The real food crisis isn’t soggy bottoms on Bake Off
InSPIrED by the towering cakes and moulded chocolate on the Great British Bake Off, I dusted off some self-raising flour and baked some cheese scones. Alas, the flour was old and feeble and as the smell from the oven rose, my scones sank. ‘ So what are we having then?’ said Craig, eyeing the norfolk-flat patties before I could hide them in the bin.
‘Cheese rounds,’ I said airily. ‘A bit like cheese straws. It’s a German recipe.’ This is what I miss in the Great British Bake Off: food fibbing. Sometimes recipes don’t turn out the way you expect them to but that doesn’t mean all hope is lost.
A bread dough of mine refused to rise despite pummelling, yeast injections and being placed on top of the radiator overnight. So I reinvented it as beer-bread by slinging a tin of beer and some baking powder into the mix and baking the shaggy batter in a cake tin. It was delicious.
Unlike Dorret Conway, there is no despair in my house if a Black Forest gateau turns into a mudslide because of an un-set mousse. You simply rebadge it as a chocolate fondant trifle and hand out spoons.
My mother is a champion repackager of baking disasters. Until I started going to school friends for tea, I believed all lemon meringue pies were meant to have a soft, chewy topping, lightly browned. Even now, I prefer it to the traditional polystyrene version.
Then there was her homemade spaghetti bolognaise: being served its cousin in an Italian restaurant was bewildering because their version was brown, not red. Apparently only my house makes spag bol with corned beef, a hearty skoosh of ketchup and a bayleaf.
Even the undiscarded bayleaf was a prized item; finding it in your dinner or your mouth was, according to my mother’s quick thinking, as lucky as finding a silver sixpence in the Christmas pudding.
And by the way, Christmas pudding should have gin poured over it and set alight, partly because one year I forgot to buy brandy.
The obsessive perfectionism of Bake Off, Master Chef and British Menus is weird. It is boutique food, made to intimidate, rather than share with friends. In Bake Off, one man, an anaesthetist, brought in one of his hypodermics to inject rose syrup into his madeira cake. I was glad he wasn’t a coroner.
It all feels a bit Marie Antoinette – except this is not so much let them eat cake, as let them watch cake.
Meanwhile, there’s a real food crisis around the corner. If the EU signs up to the Transatlantic Trade and Investment Partnership, there may be small benefits for big business – but the implications of handing over control of our food to big corporations could add up to Farmageddon.

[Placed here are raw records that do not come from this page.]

Relaxed surfaces of Mn3Be3C (Fd-3m)

Miller indices refer to the conventional cell with roughly a = 10.2 Å. A slab's termination, or an adsorbate's site, needn't be the most stable one. Unless it was free, the lattice is the bulk crystal's, which may come from another functional.

A (111) slab (24 Be, 8 C and 24 Mn atoms, net moment 43.5 μB), relaxed in r2SCAN with the first 21 atoms held:
56
Lattice="7.1735 0 0 -3.5867 6.2298 0 0 0 24.7596" pbc="T T F"
Be 0 0 10.53
Be 3.587 0 10.53
Be -1.793 3.115 10.53
C 1.793 3.115 10.53
Be 5.38 1.033 11.194
Mn 0.36 2.285 11.552
Mn 3.227 2.285 11.552
Mn 1.793 4.786 11.557
Be 1.793 0.288 11.723
Be -0.641 4.534 11.736
Be 4.228 4.534 11.736
Mn 3.947 0.214 13.024
Mn 6.813 0.214 13.024
Mn 5.38 2.691 13.046
C 0 2.091 13.472
C 3.587 2.091 13.472
Be -1.793 5.206 13.472
C 1.793 5.206 13.472
Mn 1.793 1.492 13.899
Mn 0.36 3.969 13.92
Mn 3.227 3.969 13.92
Mn 0.354 2.274 7.21
Mn 3.232 2.274 7.21
Mn 1.793 4.746 7.175
C 1.793 0.959 7.492
Be 5.38 1.062 7.534
C -0.061 4.172 7.453
C 3.648 4.172 7.453
Mn -1.793 3.573 8.036
Mn -3.208 5.994 8.058
Mn -0.379 5.994 8.058
Be -0.654 1.699 9.324
Be 4.241 1.699 9.324
Be 1.793 5.942 9.31
Mn 1.793 1.46 9.441
Mn 0.35 3.947 9.504
Mn 3.237 3.947 9.504
Be -1.793 5.195 9.865
Be -1.793 3.878 15.181
Be -2.951 5.874 15.183
Be -0.636 5.874 15.183
Mn -0.397 1.879 15.39
Mn 3.984 1.879 15.39
Mn 1.793 5.667 15.404
Be 1.793 3.138 15.707
Be 1.793 1.052 16.35
Be -0.006 4.175 16.372
Be 3.593 4.175 16.372
C 5.38 1.076 16.582
Be -1.793 5.216 16.915
Mn 3.858 0.175 17.481
Mn 6.902 0.175 17.481
Be 0.71 2.482 17.482
Be 2.876 2.482 17.482
Mn 5.38 2.858 17.506
Be 1.793 4.393 17.5

A (110) slab (36 Be, 12 C and 36 Mn atoms, net moment 62 μB), relaxed in r2SCAN with the first 28 atoms held:
84
Lattice="7.1885 0 0 -0.0458 10.1771 0 0 0 23.9283" pbc="T T F"
Mn 5.404 1.743 10.748
Be 0.661 2.043 10.75
Be 2.955 2.057 10.745
Mn 1.799 4.288 10.747
C -0.007 5.056 10.742
C 3.587 5.056 10.742
Mn 5.375 5.825 10.737
Be 4.219 8.055 10.739
Be 6.513 8.07 10.734
Mn 1.77 8.369 10.736
Be -0.03 10.145 10.742
Be 3.564 10.145 10.742
Be 1.805 0.432 11.884
Be 5.369 9.685 11.894
Mn 3.952 3.778 12.183
Mn 6.834 3.77 12.184
Mn 0.368 6.322 12.162
Mn 3.23 6.314 12.183
Be 1.805 2.504 12.539
C 5.4 2.504 12.539
C 1.782 7.592 12.539
Be 5.377 7.592 12.539
Mn 3.965 1.238 12.894
Mn 6.848 1.23 12.895
Mn 0.335 8.87 12.895
Mn 3.197 8.863 12.917
Be 1.805 4.576 13.194
Be 5.385 5.5 13.185
Mn 5.393 3.348 7.054
Mn 1.805 6.817 7.061
C 7.163 0.024 7.174
Mn 1.799 0.712 7.19
Be 0.709 3.001 7.248
Be 2.889 3.011 7.238
Be 3.601 5.088 7.241
Be 4.264 7.145 7.244
Be 6.489 7.151 7.246
Mn 5.351 9.449 7.199
C 3.505 10.11 7.197
Be 0.034 5.098 7.317
Be 1.812 4.589 8.347
Be 5.396 5.549 8.347
Mn 0.334 8.907 8.536
Mn 4 1.228 8.562
Mn 6.819 1.248 8.564
Mn 3.205 8.906 8.606
C 5.401 2.521 8.942
C 1.772 7.651 8.918
Be 1.81 2.513 8.981
Be 5.377 7.647 8.96
Mn 3.957 3.806 9.274
Mn 6.803 3.811 9.292
Mn 3.215 6.345 9.3
Mn 0.373 6.355 9.311
Be 1.803 0.418 9.604
Be 5.366 9.702 9.607
Mn 1.814 0.667 14.313
Be 0.652 2.946 14.341
Be 2.937 2.951 14.335
Mn 5.398 3.239 14.344
Be -0.012 5.043 14.335
Be 3.587 5.039 14.334
Be 4.255 7.138 14.328
Be 6.501 7.144 14.333
C -0.038 10.141 14.33
C 3.589 10.143 14.317
Mn 1.814 6.828 14.381
Mn 5.372 9.374 14.362
Be 1.772 4.55 15.511
Be 5.381 5.54 15.494
Mn 4.006 1.259 15.73
Mn 3.15 8.849 15.741
Mn 6.8 1.241 15.765
Mn 0.399 8.865 15.822
Be 1.787 2.438 16.112
Be 5.363 7.69 16.103
C 5.383 2.462 16.311
C 1.799 7.573 16.265
Mn 6.862 3.733 16.544
Mn 3.896 3.779 16.483
Mn 3.309 6.305 16.537
Mn 0.256 6.357 16.538
Be 1.925 0.434 16.64
Be 5.272 9.717 16.639

A (311) slab (48 Be, 16 C and 48 Mn atoms, net moment 82.9 μB), relaxed in r2SCAN with the first 47 atoms held:
112
Lattice="7.1735 0 0 -3.5867 11.9601 0 0 0 27.4366" pbc="T T F"
Be -1.793 7.762 11.172
Mn -0.36 4.044 11.337
Mn 3.947 4.044 11.337
Be 1.793 7.374 12
Mn -1.793 10.117 11.968
Mn 0.36 11.659 12.101
Mn 3.227 11.659 12.101
Be 0.641 1.996 12.283
Be 2.945 1.996 12.283
Mn 5.38 1.865 12.563
Be 1.793 3.824 12.635
C 5.38 3.824 12.635
C 0 9.805 12.635
C 3.587 9.805 12.635
Mn 5.38 5.784 12.706
Be 0.641 5.653 12.986
Be 2.945 5.653 12.986
Mn -0.36 7.95 13.168
Mn 3.947 7.95 13.168
Be 1.793 0.275 13.27
Mn 1.793 9.492 13.301
Mn -0.36 3.605 13.932
Mn 3.947 3.605 13.932
Be 1.793 11.847 14.097
Be 0 1.113 14.167
Be 3.587 1.113 14.167
Be 1.793 2.338 14.237
C -1.793 7.093 14.167
Be 1.793 7.093 14.167
Mn -0.36 10.581 14.402
Mn 3.947 10.581 14.402
Mn 1.793 4.693 15.033
Be 5.38 1.95 15.064
Mn -0.36 6.236 15.166
Mn 3.947 6.236 15.166
Be 0.641 8.532 15.348
Be 2.945 8.532 15.348
Mn -1.793 8.401 15.628
C 0 4.381 15.699
C 3.587 4.381 15.699
C -1.793 10.361 15.699
Be 1.793 10.361 15.699
Mn 1.793 0.36 15.771
Be 4.228 0.229 16.051
Be 6.532 0.229 16.051
Mn 0.36 2.526 16.233
Mn 3.227 2.526 16.233
Be 1.793 11.147 7.263
Mn 0.397 2.402 7.744
Mn 3.19 2.402 7.744
Be -1.793 10.812 8.039
Be 3.625 0.02 8.117
Be 7.135 0.02 8.117
Be 5.38 1.229 8.134
Mn 0.301 9.539 8.21
Mn 3.285 9.539 8.21
Be 1.793 0.855 8.957
Mn 5.38 3.521 9.019
Mn 0.379 5.221 9.016
Mn 3.208 5.221 9.016
Be -0.678 7.46 9.256
Be 4.265 7.46 9.256
Mn 1.793 7.243 9.446
C 0.037 3.296 9.509
C 3.55 3.296 9.509
C 1.793 9.221 9.477
Be -1.793 9.256 9.585
Mn 1.793 11.192 9.671
Be -2.943 11.092 9.947
Be -0.644 11.092 9.947
Mn -0.341 1.424 10.119
Mn 3.928 1.424 10.119
Mn 1.793 2.991 10.196
Be 5.38 5.728 10.163
Mn 0.387 9.037 10.864
Mn 3.2 9.037 10.864
Be 1.793 0.576 11.114
C 5.38 0.576 11.111
Be 1.793 5.31 11.056
Be -0.011 6.544 11.121
Be 3.597 6.544 11.121
Mn 5.38 4.093 16.311
Be 1.793 6.806 16.328
Mn -0.347 10.148 16.998
Mn 3.933 10.148 16.998
Be -1.793 6.409 17.089
Be 0.013 7.636 17.223
Be 3.574 7.636 17.223
C 1.793 1.628 17.26
Be 5.38 1.646 17.264
Be 1.793 8.871 17.283
Mn 0.316 5.149 17.497
Mn 3.271 5.149 17.497
Be -1.793 8.555 18.044
Mn 1.793 11.147 18.102
Mn 0.311 0.792 18.217
Mn 3.275 0.792 18.217
Be -0.673 3.148 18.286
Be 4.26 3.148 18.286
Mn 1.793 3.188 18.55
Be 5.38 4.931 18.563
C 1.793 5.103 18.68
Mn 1.793 6.936 18.743
C 0.055 10.949 18.887
C 3.532 10.949 18.887
Be -0.688 6.784 19.044
Be 4.275 6.784 19.044
Mn 0.333 9.041 19.256
Mn 3.254 9.041 19.256
Mn -1.793 10.642 19.405
C 1.793 8.289 20.009
Be -1.793 8.358 20.094

A (331) slab (60 Be, 20 C and 60 Mn atoms, net moment 104.7 μB), relaxed in r2SCAN with the first 56 atoms held:
140
Lattice="7.1885 0 0 3.5335 15.6673 0 0 0 25.9615" pbc="T T F"
Mn 1.796 1.556 10.938
Be 5.369 6.475 10.956
C 3.602 0.809 11.118
C 7.196 0.809 11.118
Be 5.369 8.643 11.118
C 8.963 8.643 11.118
Be 8.948 11.707 11.059
Be 1.79 5.578 11.177
Mn 5.409 0.062 11.299
Be 5.369 10.81 11.281
Mn 3.223 7.484 11.757
Mn 7.529 7.491 11.754
Be 7.804 13.545 11.817
Be 10.098 13.558 11.809
Mn 5.358 13.253 11.884
Mn 3.977 2.367 12.21
Mn 6.839 2.364 12.232
Be 1.797 3.69 12.286
C 5.392 3.69 12.286
Mn 3.945 5.015 12.339
Be 3.564 11.523 12.286
Be 7.158 11.523 12.286
Mn 6.806 5.013 12.362
Mn 8.959 9.794 12.687
Be 4.219 9.489 12.762
Be 6.513 9.502 12.754
Mn 3.906 15.562 12.815
Mn 6.788 15.555 12.817
Mn 5.375 7.318 13.272
Be 8.948 12.237 13.291
Be 1.805 1.801 13.394
C 3.587 6.571 13.453
C 7.181 6.571 13.453
Be 5.369 11.34 13.512
C 5.354 14.404 13.453
Be 8.948 14.404 13.453
Be 5.415 0.904 13.615
Mn 1.799 5.823 13.634
Be 2.955 3.652 14.144
Mn 6.802 13.246 14.092
Mn 3.919 13.253 14.089
Mn 5.404 3.347 14.219
Be 7.85 3.639 14.152
Mn 7.556 8.128 14.544
Be 3.61 1.618 14.62
Be 7.204 1.618 14.62
Mn 3.23 8.126 14.567
Be 5.377 9.451 14.62
C 8.971 9.451 14.62
Mn 3.197 10.775 14.696
Mn 7.524 10.777 14.674
Mn 5.35 15.555 15.022
Mn 3.952 5.657 15.149
Be 7.798 15.251 15.097
Be 10.092 15.263 15.089
Mn 6.834 5.65 15.152
Mn 5.295 1.544 7.113
Be 2.864 1.843 7.271
C 1.793 7.857 7.41
Mn 7.49 6.582 7.498
Mn 3.284 6.518 7.562
Be 5.421 7.993 7.619
Mn 3.206 9.172 7.708
Be 0.09 0.005 7.778
Mn 7.566 9.17 7.77
Be 7.134 15.615 7.774
Mn 5.361 13.902 7.944
Mn 3.834 3.994 8.051
Mn 6.921 4.03 8.096
Be 7.856 13.597 8.192
Be 10.036 13.653 8.178
C 5.394 2.882 8.627
C 7.101 10.878 8.585
Be 5.393 5.974 8.659
C 3.612 10.821 8.653
Mn 8.965 11.475 8.685
Be 1.835 0.657 8.755
Be 1.8 2.801 8.835
Be 1.799 5.039 8.935
Be 8.968 15.445 8.863
Mn 5.372 10.063 8.983
Mn 3.978 1.709 9.443
Mn 6.813 1.717 9.368
Be 4.242 7.817 9.45
Mn 1.792 7.506 9.53
Be 6.503 7.79 9.469
Be 3.594 5.752 9.929
Be 7.171 5.753 9.943
Mn 3.931 12.234 9.913
Mn 6.794 12.252 9.875
C 5.354 13.542 9.959
Be 8.957 13.588 9.989
Mn 3.927 14.894 10
Mn 6.789 14.867 10.042
Mn 5.354 3.987 10.314
Be 2.923 3.725 10.441
Be 7.853 3.708 10.414
Mn 3.2 9.824 10.483
Mn 7.53 9.823 10.453
Be 1.805 2.323 15.615
Mn 8.958 13.055 15.636
Be 5.362 7.577 15.716
Be 5.413 1.451 15.821
Be 1.795 4.467 15.764
C 5.401 4.496 15.822
C 3.576 12.332 15.781
C 7.155 12.343 15.804
Be 1.796 6.656 15.914
Mn 5.363 11.599 16.002
Mn 3.964 3.329 16.39
Mn 6.825 3.344 16.47
Be 4.218 9.42 16.453
Be 6.508 9.422 16.458
Mn 8.984 9.115 16.57
Be 3.572 7.365 16.929
Be 7.17 7.375 16.908
Mn 3.995 13.908 16.852
Mn 6.751 13.933 16.883
Be 9.022 15.258 16.935
Mn 0.425 0.903 16.974
Mn 3.193 0.915 17.004
C 5.353 15.247 17.077
Be 2.858 5.362 17.361
Be 7.881 5.354 17.368
Mn 5.391 5.733 17.418
Mn 3.122 11.392 17.493
Mn 7.584 11.4 17.548
Be 5.369 8.176 17.841
Mn 1.786 3.146 17.915
Be 8.986 13.409 17.959
C 7.228 2.369 18.081
C 3.591 2.524 18.065
Be 1.753 7.124 18.066
Be 5.359 10.322 18.095
Be 5.326 12.443 18.143
Mn 5.356 1.793 18.212
C 8.974 10.208 18.286
Be 7.73 15.169 18.497
Mn 7.447 9.017 18.742
Mn 3.293 8.992 18.776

Unlike America, our dairy cows are not injected with growth hormones, our poultry doesn’t need to be washed in chlorine to render it fit for human consumption, we restrict GM crops and pesticide residues are policed. European food standards still need scrutinising, but if TTIP is imposed, the healthiest, most wholesome thing you may eat all day is a homebaked cake.